I might be too tough on the sushi. When I visited the Midtown location of the national chain RA Sushi for midrange context, I saw just how much details matter. Oh’s California-sourced Tamaki Gold rice—warm and pliable with its subtle seasoning of rice wine vinegar, sake, sugar, and salt, and never, according to Oh, held for more than two hours—came as a rebuke to every pad of RA’s cold, hard, unseasoned rice. I wanted to get right back in line at Craft Izakaya.

Oh’s cooked dishes are also inconsistent, though. Mackerel is lifeless in a sushi roll but irresistible grilled with tobanjan, a garlic-chile paste that reflects the chef’s Korean origins. Grilled yellowtail collar, almost wholly unseasoned save for a housemade citrus-soy ponzu, is a meaty triumph. But the grilled salmon collar, slathered with a too-sweet honey miso, is sloppy and gristly. The many yakitori—grilled bits of meat, usually chicken, or vegetables on bamboo sticks—are almost uniformly tough, skewered nothingness, given interest only by the big dots of three sauces served beside them.

When Oh returns to the homey part of the menu, he makes dishes any kid would love, and I love, too. Like chicken yakisoba: stewy buckwheat noodles in Japanese steak sauce with cabbage, carrot, and chunks of dark meat. Or chawan mushi, a dish that’s labor-intensive but a must on any izakaya menu: egg mixed with dashi (the fish-kelp stock that is the base of many Japanese dishes) and steamed in a cup to make a trembling custard that hides slices of scallop, shrimp, chicken, and ginkgo. It’s small and perfect.

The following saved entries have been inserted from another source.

Machine-learning estimates, not calculations

We ran ML-r²SCAN on diffusion of interstitial P in 3C-SiC [No. 216] (q=+1) and found that its migration barrier is 1.86 eV.

We ran ML-predicted HSE on the (Sc_Al–Si_Al) defect complex in theta-Al2O3 [No. 12] (remark: shallow levels aren't counted) and found that its (+/-) CTL above the VBM is 5.91 eV.

We ran ML-HSE on the (Mg_Si–N_i) defect complex in low quartz (SiO2) and found that its complex binding energy (Mg_Si^+ + N_i^+ ⇌ (Mg_Si–N_i)^2+, isolated defects minus complex) is 2.7 eV.

When Se migration by the interstitial mechanism in ZnS [F-43m] (zinc-blende, charge -2) is calculated with ML-predicted HSE, the migration barrier is 0.99 eV.

When diffusion of interstitial Fe in polar orthorhombic HfO2 [No. 29] (q=+3) is calculated with ML-predicted r²SCAN, the migration barrier is 2.89 eV.

When diffusion of interstitial Mn in rutile GeO2 [No. 136] (q=+1) is calculated with estimated HSE, the migration barrier is 0.56 eV.

We ran ML-predicted HSE on the (Ag_Al–Ti_La) defect complex in rhombohedral perovskite LaAlO3 (remark: shallow levels aren't counted) and found that its (-/2-) CTL above the VBM is 3.58 eV.

When the (I_P–In_Ga) defect complex in GaP is calculated with estimated HSE, the complex binding energy (I_P^0 + In_Ga^0 ⇌ (I_P–In_Ga)^0, isolated defects minus complex) is 0.15 eV.

We ran estimated HSE on the (Ta_Hf–Na_i) defect complex in monoclinic ordered Hf0.5Zr0.5O2 [No. 7] (an ordered alloy) (remark: shallow levels aren't counted) and found that its (2+/+) CTL above the VBM is 4.46 eV.

When the (Li_Ga–O_i) defect complex in GaN is calculated with ML-predicted HSE, the complex binding energy (Li_Ga^0 + O_i^0 ⇌ (Li_Ga–O_i)^0, isolated defects minus complex) is 2.05 eV.

When Mg on Ga's site next to Zn on Ga's site in CuAu-I ordered InGaAs2 [P-4m2] (an ordered alloy) is calculated with estimated HSE, the complex binding energy (Fermi level at the valence band maximum, isolated defects minus complex) is -0.06 eV.

When the (Ca_In–F_i) defect complex in bixbyite In2O3 is calculated with ML-HSE, the complex binding energy (Ca_In^0 + F_i^0 ⇌ (Ca_In–F_i)^0, isolated defects minus complex) is 0.84 eV.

Any kid would love the dessert giveaway, too: cotton candy of varying flavors. It’s part of the fun Craft Izakaya is aiming for—along with some formidably expert food.

Rating ★★ (very good)

Vital Stats
99 Krog Street
470-355-9556
craftizakaya.com

Good to Know Waiting on a table? Tour the rest of the market. Just don’t try and nick the gorgeous espresso machine at the Little Tart Bakeshop.